→ YOUR INSTRUCTIONS
Somewhere below are a line with "amorphous InGaZnO_x (In/Ga/Zn molar ratio 10/1/1), O" and a later line with "indium gallium oxide (amorphous, 2". Output exactly those lines and all lines between them.

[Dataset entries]
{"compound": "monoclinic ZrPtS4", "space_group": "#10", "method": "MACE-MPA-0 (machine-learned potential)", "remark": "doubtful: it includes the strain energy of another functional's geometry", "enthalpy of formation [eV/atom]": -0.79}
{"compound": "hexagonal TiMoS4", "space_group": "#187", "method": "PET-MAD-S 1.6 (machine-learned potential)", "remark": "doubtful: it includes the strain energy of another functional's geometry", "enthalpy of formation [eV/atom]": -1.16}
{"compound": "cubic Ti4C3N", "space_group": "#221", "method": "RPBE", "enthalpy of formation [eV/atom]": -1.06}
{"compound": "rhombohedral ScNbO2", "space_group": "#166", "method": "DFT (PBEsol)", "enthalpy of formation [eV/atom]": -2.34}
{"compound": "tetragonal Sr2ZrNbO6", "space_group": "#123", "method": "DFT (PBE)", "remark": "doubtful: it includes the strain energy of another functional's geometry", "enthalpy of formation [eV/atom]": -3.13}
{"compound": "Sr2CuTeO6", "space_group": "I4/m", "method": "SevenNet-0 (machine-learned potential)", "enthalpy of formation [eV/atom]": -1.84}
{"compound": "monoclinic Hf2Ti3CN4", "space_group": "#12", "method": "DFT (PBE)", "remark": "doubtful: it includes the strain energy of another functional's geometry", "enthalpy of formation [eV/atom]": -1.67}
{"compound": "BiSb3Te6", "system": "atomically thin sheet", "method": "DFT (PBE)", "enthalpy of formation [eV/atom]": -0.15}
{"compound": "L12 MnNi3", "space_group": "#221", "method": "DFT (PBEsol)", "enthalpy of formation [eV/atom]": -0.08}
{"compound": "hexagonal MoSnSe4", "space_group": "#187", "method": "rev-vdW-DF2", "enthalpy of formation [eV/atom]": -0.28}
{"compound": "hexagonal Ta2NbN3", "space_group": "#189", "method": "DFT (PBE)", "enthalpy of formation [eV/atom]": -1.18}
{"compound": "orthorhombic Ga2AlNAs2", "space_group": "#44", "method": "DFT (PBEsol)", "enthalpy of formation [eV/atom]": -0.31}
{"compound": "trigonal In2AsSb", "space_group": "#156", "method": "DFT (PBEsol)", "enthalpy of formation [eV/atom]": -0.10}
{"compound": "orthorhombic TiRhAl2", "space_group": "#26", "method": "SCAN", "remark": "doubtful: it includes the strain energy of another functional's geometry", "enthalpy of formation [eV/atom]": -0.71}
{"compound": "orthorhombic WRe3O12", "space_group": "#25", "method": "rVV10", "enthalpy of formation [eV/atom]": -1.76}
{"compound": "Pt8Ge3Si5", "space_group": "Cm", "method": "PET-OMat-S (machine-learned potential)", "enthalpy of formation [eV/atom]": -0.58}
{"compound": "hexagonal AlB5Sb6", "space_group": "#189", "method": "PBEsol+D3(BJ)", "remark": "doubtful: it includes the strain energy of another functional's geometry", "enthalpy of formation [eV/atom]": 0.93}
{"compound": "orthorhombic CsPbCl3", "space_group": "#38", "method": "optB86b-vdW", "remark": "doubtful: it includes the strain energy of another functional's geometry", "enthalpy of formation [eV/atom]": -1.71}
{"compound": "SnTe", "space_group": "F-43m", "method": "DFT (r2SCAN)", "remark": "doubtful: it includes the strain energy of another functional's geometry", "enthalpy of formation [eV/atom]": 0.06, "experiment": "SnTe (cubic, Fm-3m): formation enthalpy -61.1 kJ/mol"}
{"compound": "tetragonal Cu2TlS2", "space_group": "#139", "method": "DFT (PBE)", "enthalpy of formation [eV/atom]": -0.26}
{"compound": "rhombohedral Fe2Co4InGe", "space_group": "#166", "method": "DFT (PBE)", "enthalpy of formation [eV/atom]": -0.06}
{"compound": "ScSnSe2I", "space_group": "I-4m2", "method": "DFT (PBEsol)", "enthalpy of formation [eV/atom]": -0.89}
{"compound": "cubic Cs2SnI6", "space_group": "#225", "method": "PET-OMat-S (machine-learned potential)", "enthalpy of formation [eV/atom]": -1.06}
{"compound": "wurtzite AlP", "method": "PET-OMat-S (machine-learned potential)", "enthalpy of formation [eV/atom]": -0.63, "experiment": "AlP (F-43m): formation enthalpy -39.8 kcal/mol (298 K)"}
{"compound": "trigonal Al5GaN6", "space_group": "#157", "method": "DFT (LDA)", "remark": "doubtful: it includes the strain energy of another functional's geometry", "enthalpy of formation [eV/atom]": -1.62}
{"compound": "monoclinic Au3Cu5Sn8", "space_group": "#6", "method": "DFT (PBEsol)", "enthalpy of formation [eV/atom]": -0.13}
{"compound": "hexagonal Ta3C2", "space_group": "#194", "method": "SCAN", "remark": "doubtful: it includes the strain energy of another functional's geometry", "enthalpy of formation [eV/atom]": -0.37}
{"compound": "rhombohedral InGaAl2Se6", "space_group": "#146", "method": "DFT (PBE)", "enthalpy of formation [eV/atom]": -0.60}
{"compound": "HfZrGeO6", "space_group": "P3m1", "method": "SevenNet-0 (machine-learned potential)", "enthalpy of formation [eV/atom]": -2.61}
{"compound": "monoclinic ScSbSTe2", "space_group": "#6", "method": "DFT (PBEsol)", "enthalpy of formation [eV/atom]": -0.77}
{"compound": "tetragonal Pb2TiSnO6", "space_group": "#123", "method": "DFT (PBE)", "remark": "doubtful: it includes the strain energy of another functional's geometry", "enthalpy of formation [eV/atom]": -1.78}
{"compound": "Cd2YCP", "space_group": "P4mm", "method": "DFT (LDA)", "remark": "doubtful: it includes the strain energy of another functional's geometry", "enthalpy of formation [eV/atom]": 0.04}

==

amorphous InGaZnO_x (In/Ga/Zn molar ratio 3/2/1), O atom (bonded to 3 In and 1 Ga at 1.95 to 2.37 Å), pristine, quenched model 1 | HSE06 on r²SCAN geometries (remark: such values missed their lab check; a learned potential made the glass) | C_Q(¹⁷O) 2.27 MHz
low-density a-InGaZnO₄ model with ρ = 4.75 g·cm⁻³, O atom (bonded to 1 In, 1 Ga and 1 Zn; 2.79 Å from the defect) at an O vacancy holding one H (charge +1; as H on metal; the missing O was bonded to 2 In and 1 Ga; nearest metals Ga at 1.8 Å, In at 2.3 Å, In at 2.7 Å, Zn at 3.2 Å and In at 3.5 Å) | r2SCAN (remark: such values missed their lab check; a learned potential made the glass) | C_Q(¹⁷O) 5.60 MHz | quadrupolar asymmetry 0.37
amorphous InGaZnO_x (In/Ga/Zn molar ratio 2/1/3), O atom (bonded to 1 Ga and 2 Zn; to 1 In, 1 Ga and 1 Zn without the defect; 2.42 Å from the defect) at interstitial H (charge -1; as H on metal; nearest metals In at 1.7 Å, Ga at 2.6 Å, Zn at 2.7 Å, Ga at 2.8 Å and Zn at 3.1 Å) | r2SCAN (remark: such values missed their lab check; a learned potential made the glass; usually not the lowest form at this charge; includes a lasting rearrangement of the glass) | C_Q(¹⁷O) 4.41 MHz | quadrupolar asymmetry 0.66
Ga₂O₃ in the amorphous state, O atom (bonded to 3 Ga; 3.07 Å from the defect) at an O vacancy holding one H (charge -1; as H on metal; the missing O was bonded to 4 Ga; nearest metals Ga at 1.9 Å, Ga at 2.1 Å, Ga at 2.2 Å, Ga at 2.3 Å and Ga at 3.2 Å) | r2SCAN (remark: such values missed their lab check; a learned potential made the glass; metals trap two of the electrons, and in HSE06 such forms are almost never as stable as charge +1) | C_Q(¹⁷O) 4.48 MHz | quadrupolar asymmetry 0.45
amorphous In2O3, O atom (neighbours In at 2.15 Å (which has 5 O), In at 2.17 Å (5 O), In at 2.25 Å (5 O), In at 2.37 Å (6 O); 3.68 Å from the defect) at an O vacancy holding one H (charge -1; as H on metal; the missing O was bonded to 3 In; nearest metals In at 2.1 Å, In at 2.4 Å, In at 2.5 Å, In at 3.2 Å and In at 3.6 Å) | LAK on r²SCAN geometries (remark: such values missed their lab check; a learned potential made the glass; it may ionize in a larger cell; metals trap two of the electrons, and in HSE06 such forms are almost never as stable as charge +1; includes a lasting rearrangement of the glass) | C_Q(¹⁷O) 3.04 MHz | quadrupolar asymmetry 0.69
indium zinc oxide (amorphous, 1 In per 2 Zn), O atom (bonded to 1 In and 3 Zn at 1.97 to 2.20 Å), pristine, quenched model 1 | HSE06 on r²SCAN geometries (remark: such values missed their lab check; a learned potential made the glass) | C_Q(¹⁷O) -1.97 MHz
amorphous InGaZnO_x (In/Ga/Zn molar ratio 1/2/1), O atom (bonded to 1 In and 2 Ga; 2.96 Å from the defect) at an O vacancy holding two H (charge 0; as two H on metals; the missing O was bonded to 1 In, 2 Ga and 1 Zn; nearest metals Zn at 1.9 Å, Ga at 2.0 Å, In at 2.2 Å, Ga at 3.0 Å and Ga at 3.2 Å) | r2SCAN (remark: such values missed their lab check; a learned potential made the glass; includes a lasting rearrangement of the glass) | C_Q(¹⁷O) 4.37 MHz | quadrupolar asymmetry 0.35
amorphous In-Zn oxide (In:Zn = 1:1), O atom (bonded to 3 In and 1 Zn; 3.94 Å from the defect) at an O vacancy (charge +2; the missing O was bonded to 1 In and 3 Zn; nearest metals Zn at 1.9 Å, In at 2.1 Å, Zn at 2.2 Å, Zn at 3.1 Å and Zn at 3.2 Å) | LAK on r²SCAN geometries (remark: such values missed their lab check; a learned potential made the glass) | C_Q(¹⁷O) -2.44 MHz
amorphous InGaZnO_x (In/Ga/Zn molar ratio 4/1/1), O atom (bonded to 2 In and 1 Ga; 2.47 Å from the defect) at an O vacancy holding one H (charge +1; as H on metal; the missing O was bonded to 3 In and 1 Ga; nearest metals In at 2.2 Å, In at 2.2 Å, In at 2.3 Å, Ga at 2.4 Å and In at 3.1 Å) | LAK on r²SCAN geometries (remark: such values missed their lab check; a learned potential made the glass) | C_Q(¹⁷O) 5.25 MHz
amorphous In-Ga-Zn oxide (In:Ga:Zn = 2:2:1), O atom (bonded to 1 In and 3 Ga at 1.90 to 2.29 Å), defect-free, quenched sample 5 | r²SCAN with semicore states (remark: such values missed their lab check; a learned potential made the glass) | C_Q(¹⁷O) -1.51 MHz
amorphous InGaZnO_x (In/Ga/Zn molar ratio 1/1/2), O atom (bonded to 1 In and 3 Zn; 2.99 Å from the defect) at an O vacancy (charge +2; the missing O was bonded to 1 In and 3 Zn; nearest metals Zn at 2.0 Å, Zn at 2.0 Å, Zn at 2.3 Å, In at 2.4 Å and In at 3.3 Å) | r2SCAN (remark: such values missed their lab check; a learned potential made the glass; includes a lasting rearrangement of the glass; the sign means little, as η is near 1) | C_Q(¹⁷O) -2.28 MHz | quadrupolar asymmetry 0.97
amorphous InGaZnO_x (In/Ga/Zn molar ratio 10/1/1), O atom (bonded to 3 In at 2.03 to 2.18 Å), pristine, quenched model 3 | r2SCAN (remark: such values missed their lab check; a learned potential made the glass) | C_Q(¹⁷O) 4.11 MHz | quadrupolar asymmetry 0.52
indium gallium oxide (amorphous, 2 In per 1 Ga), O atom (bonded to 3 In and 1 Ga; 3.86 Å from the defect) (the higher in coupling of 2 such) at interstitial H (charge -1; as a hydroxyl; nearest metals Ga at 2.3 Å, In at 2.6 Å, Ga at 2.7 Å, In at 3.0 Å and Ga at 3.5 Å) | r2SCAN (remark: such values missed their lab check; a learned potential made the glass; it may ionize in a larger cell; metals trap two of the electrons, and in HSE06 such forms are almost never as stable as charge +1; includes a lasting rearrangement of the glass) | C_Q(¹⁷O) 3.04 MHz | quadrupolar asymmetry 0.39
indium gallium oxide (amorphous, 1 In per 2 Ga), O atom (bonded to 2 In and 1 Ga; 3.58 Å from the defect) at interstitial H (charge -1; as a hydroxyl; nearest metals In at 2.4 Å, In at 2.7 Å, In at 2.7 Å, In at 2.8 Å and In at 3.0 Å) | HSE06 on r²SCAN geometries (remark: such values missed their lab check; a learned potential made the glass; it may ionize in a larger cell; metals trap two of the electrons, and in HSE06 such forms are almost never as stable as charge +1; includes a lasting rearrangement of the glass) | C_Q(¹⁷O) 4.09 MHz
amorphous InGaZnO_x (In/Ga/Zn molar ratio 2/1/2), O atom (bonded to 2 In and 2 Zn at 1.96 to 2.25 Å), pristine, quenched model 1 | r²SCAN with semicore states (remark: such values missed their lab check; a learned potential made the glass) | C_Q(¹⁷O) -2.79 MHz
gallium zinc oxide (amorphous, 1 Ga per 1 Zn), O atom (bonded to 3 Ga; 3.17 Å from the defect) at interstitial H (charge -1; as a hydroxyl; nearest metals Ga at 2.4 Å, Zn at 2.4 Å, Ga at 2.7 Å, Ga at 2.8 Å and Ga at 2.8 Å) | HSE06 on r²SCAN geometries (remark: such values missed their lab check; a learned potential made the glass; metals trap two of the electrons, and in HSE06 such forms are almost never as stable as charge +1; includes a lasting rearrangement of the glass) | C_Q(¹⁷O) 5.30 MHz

---

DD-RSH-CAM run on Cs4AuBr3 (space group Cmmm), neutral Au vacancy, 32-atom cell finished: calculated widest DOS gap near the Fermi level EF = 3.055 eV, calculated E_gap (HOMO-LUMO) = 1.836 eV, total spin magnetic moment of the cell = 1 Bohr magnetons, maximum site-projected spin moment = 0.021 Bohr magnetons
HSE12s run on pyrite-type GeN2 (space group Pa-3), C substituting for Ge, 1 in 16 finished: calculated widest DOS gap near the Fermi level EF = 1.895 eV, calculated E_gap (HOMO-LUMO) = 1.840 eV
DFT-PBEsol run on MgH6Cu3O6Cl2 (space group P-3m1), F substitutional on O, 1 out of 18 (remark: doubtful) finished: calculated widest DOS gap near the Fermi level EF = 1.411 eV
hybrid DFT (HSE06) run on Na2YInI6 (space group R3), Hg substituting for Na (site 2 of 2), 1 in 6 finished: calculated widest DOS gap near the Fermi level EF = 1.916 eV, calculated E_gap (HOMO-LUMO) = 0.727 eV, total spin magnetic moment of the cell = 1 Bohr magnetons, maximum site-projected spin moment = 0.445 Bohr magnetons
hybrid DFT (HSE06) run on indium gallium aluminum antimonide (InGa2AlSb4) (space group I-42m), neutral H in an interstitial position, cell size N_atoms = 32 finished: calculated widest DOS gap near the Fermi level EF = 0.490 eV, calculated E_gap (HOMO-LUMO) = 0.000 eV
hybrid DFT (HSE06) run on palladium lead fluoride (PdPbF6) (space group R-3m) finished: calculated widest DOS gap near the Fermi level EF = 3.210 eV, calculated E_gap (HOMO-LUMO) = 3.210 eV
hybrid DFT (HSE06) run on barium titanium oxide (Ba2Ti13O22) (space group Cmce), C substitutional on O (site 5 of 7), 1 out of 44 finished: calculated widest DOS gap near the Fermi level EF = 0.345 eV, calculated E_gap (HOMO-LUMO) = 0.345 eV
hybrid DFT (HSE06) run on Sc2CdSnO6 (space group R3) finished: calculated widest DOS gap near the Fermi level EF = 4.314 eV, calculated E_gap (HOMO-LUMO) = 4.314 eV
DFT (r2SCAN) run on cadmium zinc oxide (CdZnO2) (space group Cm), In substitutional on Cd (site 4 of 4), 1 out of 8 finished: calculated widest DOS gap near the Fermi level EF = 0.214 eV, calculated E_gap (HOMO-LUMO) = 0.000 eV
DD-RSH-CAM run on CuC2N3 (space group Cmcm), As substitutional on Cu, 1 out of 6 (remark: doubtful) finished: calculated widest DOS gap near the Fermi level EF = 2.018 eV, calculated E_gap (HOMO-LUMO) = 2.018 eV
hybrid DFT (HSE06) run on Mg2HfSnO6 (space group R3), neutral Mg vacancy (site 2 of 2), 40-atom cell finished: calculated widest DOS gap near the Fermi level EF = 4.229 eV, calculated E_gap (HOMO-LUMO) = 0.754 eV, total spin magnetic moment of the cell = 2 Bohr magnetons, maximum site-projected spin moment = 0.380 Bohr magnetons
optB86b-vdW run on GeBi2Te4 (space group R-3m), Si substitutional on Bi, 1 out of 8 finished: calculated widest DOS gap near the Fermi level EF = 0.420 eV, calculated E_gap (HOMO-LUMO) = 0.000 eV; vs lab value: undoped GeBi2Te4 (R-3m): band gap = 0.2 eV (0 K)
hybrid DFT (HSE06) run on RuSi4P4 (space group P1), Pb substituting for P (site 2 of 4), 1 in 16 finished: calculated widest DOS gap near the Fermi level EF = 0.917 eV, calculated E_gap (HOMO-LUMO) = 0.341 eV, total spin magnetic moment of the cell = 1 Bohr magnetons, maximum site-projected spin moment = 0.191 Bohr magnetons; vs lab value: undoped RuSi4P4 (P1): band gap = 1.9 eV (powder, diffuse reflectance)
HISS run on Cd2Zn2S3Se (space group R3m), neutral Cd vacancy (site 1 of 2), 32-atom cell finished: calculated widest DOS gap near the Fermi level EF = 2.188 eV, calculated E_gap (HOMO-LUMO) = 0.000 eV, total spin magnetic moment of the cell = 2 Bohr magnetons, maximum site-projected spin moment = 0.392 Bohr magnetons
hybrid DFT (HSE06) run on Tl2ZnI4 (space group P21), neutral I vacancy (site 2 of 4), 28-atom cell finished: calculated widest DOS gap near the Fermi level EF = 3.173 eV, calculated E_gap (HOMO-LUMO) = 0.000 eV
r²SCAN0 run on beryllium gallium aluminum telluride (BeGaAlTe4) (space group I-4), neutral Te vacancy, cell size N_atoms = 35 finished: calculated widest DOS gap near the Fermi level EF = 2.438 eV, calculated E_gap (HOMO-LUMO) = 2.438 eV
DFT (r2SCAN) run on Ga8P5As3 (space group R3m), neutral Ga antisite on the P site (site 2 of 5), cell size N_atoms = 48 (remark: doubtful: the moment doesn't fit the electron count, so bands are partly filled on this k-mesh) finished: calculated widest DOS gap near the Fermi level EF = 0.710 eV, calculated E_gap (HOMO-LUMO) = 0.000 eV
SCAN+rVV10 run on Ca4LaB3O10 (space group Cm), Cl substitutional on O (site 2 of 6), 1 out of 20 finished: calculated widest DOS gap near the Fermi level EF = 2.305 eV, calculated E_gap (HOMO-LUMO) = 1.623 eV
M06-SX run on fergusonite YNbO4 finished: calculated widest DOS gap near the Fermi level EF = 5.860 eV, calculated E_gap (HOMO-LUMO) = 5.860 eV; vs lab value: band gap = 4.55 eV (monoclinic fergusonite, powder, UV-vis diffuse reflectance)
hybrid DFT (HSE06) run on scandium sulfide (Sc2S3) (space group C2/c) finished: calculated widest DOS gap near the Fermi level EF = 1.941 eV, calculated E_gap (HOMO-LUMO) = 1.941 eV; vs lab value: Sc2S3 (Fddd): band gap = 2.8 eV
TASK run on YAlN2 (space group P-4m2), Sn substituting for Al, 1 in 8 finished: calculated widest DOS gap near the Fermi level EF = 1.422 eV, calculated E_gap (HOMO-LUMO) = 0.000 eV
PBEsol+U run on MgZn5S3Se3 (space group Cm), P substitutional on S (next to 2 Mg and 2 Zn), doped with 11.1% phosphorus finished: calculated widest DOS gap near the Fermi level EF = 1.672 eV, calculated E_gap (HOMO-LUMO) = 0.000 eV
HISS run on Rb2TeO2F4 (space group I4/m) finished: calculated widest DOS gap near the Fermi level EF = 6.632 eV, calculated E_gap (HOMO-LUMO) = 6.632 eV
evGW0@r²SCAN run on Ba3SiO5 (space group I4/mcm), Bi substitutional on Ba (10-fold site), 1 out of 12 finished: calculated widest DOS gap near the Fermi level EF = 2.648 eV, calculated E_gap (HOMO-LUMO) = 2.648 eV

→ RESULT FOR THIS EXERCISE
amorphous InGaZnO_x (In/Ga/Zn molar ratio 10/1/1), O atom (bonded to 3 In at 2.03 to 2.18 Å), pristine, quenched model 3 | r2SCAN (remark: such values missed their lab check; a learned potential made the glass) | C_Q(¹⁷O) 4.11 MHz | quadrupolar asymmetry 0.52
indium gallium oxide (amorphous, 2 In per 1 Ga), O atom (bonded to 3 In and 1 Ga; 3.86 Å from the defect) (the higher in coupling of 2 such) at interstitial H (charge -1; as a hydroxyl; nearest metals Ga at 2.3 Å, In at 2.6 Å, Ga at 2.7 Å, In at 3.0 Å and Ga at 3.5 Å) | r2SCAN (remark: such values missed their lab check; a learned potential made the glass; it may ionize in a larger cell; metals trap two of the electrons, and in HSE06 such forms are almost never as stable as charge +1; includes a lasting rearrangement of the glass) | C_Q(¹⁷O) 3.04 MHz | quadrupolar asymmetry 0.39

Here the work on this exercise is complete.